The airbourne noise component directly radiated from the engine can be reduced by:
  • lining the whole well(s) with a proper acoustic absorption material which would need to be at least 25mm thick but 50mm or better. Given that the material is porous, it will need a thin impermeable layer such as mylar to prevent it wicking water, oil and fuel.
  • If the well is open to the sky so that the sound can be directly radiated to say the cockpit, introduce some form of baffling, lined again with acoustic absorption material to prevent direct radiation. Ideally the the well should be closed off completely and other means used to feed fresh air into the enclosure.

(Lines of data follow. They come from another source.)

First-principles data

Compound & Symmetry & Method & Result \\
\hline
monoclinic Cs5KH6 & No. 12 & r2SCAN+rVV10 & electron effective mass at 8° from c* 0.46 m0; electron m* at 8° relative to the a axis 0.52 m0; electron effective mass along b 0.55 m0 \\
monoclinic MnSbS2Cl & No. 12 & r2SCAN meta-GGA & energy above hull (E_hull) 0.0 meV atom⁻¹; atomisation energy per atom 3.47 eV atom⁻¹; theoretical density 4.07 g/cc; formation energy with SOC -0.870 eV atom⁻¹ \\
tetragonal RbLaTiO4 & No. 129 & r2SCAN meta-GGA & formation energy -3.23 eV atom⁻¹ \\
monoclinic Cu5Ga & No. 12 & r2SCAN meta-GGA & real part of the dielectric constant at a wavelength of 633 nm -13; ε″(633 nm) 3.9 \\
orthorhombic Cs2RbOCl & No. 63 & r2SCAN+SOC & magnitude of the valence-band spin splitting 0.00 meV; VB spin-splitting coefficient α 0.00 eV Å; conduction-band spin splitting 0.00 meV; linear spin-splitting coefficient of the conduction band 0.00 eV Å \\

  • The airbourne noise transmitted through the engine bulkhead can be reduced by lining the inside face of that bulkhead with acoustic transmission loss material which is a material comprising a resilient heavy layer with a springy foam base. The heavy layer should be around 1 lb/sq ft or 5kg/m2. This may not be effective until you address the structureborne noise component first
These 2 things should give a noticeable reduction in the airborne noise above decks and may have some effect reducing the noise in the interior.


The structureborne noise component, which is high frequency engine vibration is more difficult. Once the engine vibration gets into the structure, then there is virtually nothing that will work apart from lining every internal surface with transmission loss material - not good for a performance cat. So you have to isolate the engine at its mounting or improve the effectiveness of the outboards internal engine mounts.
  • If the outboard is mounted on a flexible structure i.e. the dynamic stiffness of the structure is too low, the engine mounts will not work effectively. if it possible, some form of added stiffening such as a large section aluminium T or angle behind the aluminium tracks and bolted through. Extend such stiffening to where the bulkhead meets the hull or deck to maximise it.
  • You could consider adding vibration mounts either between the aluminium track and the bulkhead, or having a second outboard pad resiliently mounted to the existing one.